I understand your point that there is a reason behind this limitation, due to the features offered by the "My Publications" folder.
But I would like to emphasize that building a publications list may not be a 30 seconds job in many cases:
1) A publications list including all conferences reports can easily extend to tens or hundreds of entries. Searching them again manually can take a lot of time.
2) Searching by name is clearly not working for many authors, for the many reasons that lead to the development of ORCID. Except if Zotero provides any kind of author identification linked to ORCID, building a publications list will always remain very time consuming for authors with a significant publications list.

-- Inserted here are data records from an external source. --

First-principles data

Task: estimate the r2SCAN meta-GGA result for amorphous ZrO2–TiO2–La2O3 (54.1 mol% ZrO2, 37.8 mol% TiO2, 8.1 mol% La2O3) (remark: a learned potential made the glass).
Answer: static relative permittivity εr 25.8

Q: What does r2SCAN meta-GGA give for amorphous Si74K19Al7 oxide (remark: a learned potential made the glass)?
A: The static relative permittivity εr is 5.27.

Task: estimate the r2SCAN meta-GGA result for amorphous Zr0.75La0.25O1.36N0.34 (remark: a learned potential made the glass).
Answer: static relative permittivity εr 26.5

Q: What does r2SCAN meta-GGA give for amorphous Si0.69Mg0.31O0.68N0.68 (remark: a learned potential made the glass)?
A: The static relative permittivity εr is 8.45.

Task: estimate the r2SCAN meta-GGA result for amorphous In20Si22Se58 (at.%) (remark: a learned potential made the glass).
Answer: static relative permittivity εr 12.7

Task: estimate the r2SCAN meta-GGA result for amorphous Ta2O5–TiO2 (37.9 mol% Ta2O5, 62.1 mol% TiO2) (remark: a learned potential made the glass).
Answer: static relative permittivity εr 23.6

Q: What does r2SCAN meta-GGA give for amorphous Al2O3–ZnO–SiO2–B2O3 (24.8 mol% Al2O3, 33.6 mol% ZnO, 32.2 mol% SiO2, 9.4 mol% B2O3) (remark: a learned potential made the glass)?
A: The static relative permittivity εr is 7.60.

Q: What does r2SCAN meta-GGA give for amorphous SiO2–La2O3 (78.8 mol% SiO2, 21.2 mol% La2O3) (remark: a learned potential made the glass)?
A: The static relative permittivity εr is 10.0.

Q: What does r2SCAN meta-GGA give for amorphous SiO2–Al2O3–Y2O3 (66.7 mol% SiO2, 16.7 mol% Al2O3, 16.7 mol% Y2O3) (remark: a learned potential made the glass)?
A: The static relative permittivity εr is 8.17.

Q: What does r2SCAN meta-GGA give for amorphous H40C30Si20O10 at 2.384 g/cm³ (remark: a learned potential made the glass)?
A: The static relative permittivity εr is 6.50.

Q: What does r2SCAN meta-GGA give for amorphous Si$_{0.74}$Ca$_{0.14}$Mg$_{0.07}$Al$_{0.05}$O$_{0.335}$N$_{0.953}$ (remark: a learned potential made the glass)?
A: The static relative permittivity εr is 9.67.

Task: estimate the r2SCAN meta-GGA result for amorphous Ge11P15Te39Se35 (at.%) (remark: a learned potential made the glass).
Answer: static relative permittivity εr 17.6

Q: What does r2SCAN meta-GGA give for amorphous As5Te45S50 (at.%) (remark: a learned potential made the glass)?
A: The static relative permittivity εr is 22.1.

Q: What does r2SCAN meta-GGA give for amorphous Si5Se62S33 (at.%) (remark: a learned potential made the glass)?
A: The static relative permittivity εr is 6.13.

Q: What does r2SCAN meta-GGA give for amorphous Ge30Sb21S49 (at.%) (remark: a learned potential made the glass)?
A: The static relative permittivity εr is 17.4.

Q: What does r2SCAN meta-GGA give for amorphous Ge25Si11Se64 (at.%) (remark: a learned potential made the glass)?
A: The static relative permittivity εr is 8.42.

Q: What does r2SCAN meta-GGA give for amorphous SiO2–K2O–B2O3–Na2O (66.7 mol% SiO2, 20 mol% K2O, 8.7 mol% B2O3, 4.7 mol% Na2O) (remark: a learned potential made the glass)?
A: The static relative permittivity εr is 5.53.

Task: estimate the r2SCAN meta-GGA result for amorphous ZnO–WO3–GeO2 (74 mol% ZnO, 16 mol% WO3, 10 mol% GeO2) (remark: a learned potential made the glass).
Answer: static relative permittivity εr 14.5

Q: What does r2SCAN meta-GGA give for amorphous Si26Sb5Te69 (at.%) (remark: a learned potential made the glass)?
A: The static relative permittivity εr is 14.0.

Q: What does r2SCAN meta-GGA give for amorphous Si68Al19Zr13 oxynitride with 60% N (remark: a learned potential made the glass)?
A: The static relative permittivity εr is 8.94.

Task: estimate the r2SCAN meta-GGA result for amorphous Si0.95Y0.05O1.05N0.62 (remark: a learned potential made the glass).
Answer: static relative permittivity εr 6.39

Task: estimate the r2SCAN meta-GGA result for amorphous Ge10Sb40Se50 (remark: a learned potential made the glass).
Answer: static relative permittivity εr 22.3

Task: estimate the r2SCAN meta-GGA result for amorphous Hf78La12Lu10 oxynitride with 50% N (remark: a learned potential made the glass).
Answer: static relative permittivity εr 24.1

Task: estimate the r2SCAN meta-GGA result for amorphous MgO–SiO2 (50 mol% MgO, 50 mol% SiO2) (remark: a learned potential made the glass).
Answer: static relative permittivity εr 6.89

Q: What does r2SCAN meta-GGA give for amorphous Zr51Ti32La17 oxide (remark: a learned potential made the glass)?
A: The static relative permittivity εr is 25.1.

Q: What does r2SCAN meta-GGA give for amorphous Si0.5C0.5 (2.539 g/cm3) (remark: a learned potential made the glass)?
A: The static relative permittivity εr is 12.6.

Q: What does r2SCAN meta-GGA give for amorphous B2O3–Li2O–Al2O3 (65 mol% B2O3, 27 mol% Li2O, 8 mol% Al2O3) (remark: a learned potential made the glass)?
A: The static relative permittivity εr is 5.27.

Task: estimate the r2SCAN meta-GGA result for amorphous GeO2–Nb2O5–Ta2O5–HfO2 (40 mol% GeO2, 17.3 mol% Nb2O5, 16 mol% Ta2O5, 26.7 mol% HfO2) (remark: a learned potential made the glass).
Answer: static relative permittivity εr 13.8

Q: What does r2SCAN meta-GGA give for amorphous Si69Zr24B7 oxynitride with 30% N (remark: a learned potential made the glass)?
A: The static relative permittivity εr is 8.03.

Q: What does r2SCAN meta-GGA give for amorphous Si0.7Al0.3O0.41N0.96 (remark: a learned potential made the glass)?
A: The static relative permittivity εr is 7.86.

Task: estimate the r2SCAN meta-GGA result for amorphous Si0.54Al0.46O0.64N0.75 (remark: a learned potential made the glass).
Answer: static relative permittivity εr 8.07

Q: What does r2SCAN meta-GGA give for amorphous Si63Ca37 oxynitride with 27% N (remark: a learned potential made the glass)?
A: The static relative permittivity εr is 9.14.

Considering these limitations, giving the user the ability to easily transfer his publications list from Mendeley to Zotero seems to be a fairly easy improvement to implement in Zotero, with clear added value for the users:
1) Either directly by Zotero, through adding an automatic tag "MyPublications" on the entries which were in the folder "My Publications". The final step of transferring to the "My Publications" folder in Zotero would then be trivial, user controlled, and comply with the special process in Zotero.
2) Or at least providing a clear warning in the documentation, with suggested steps to overcome the limitations. I do not see any argument not to do this?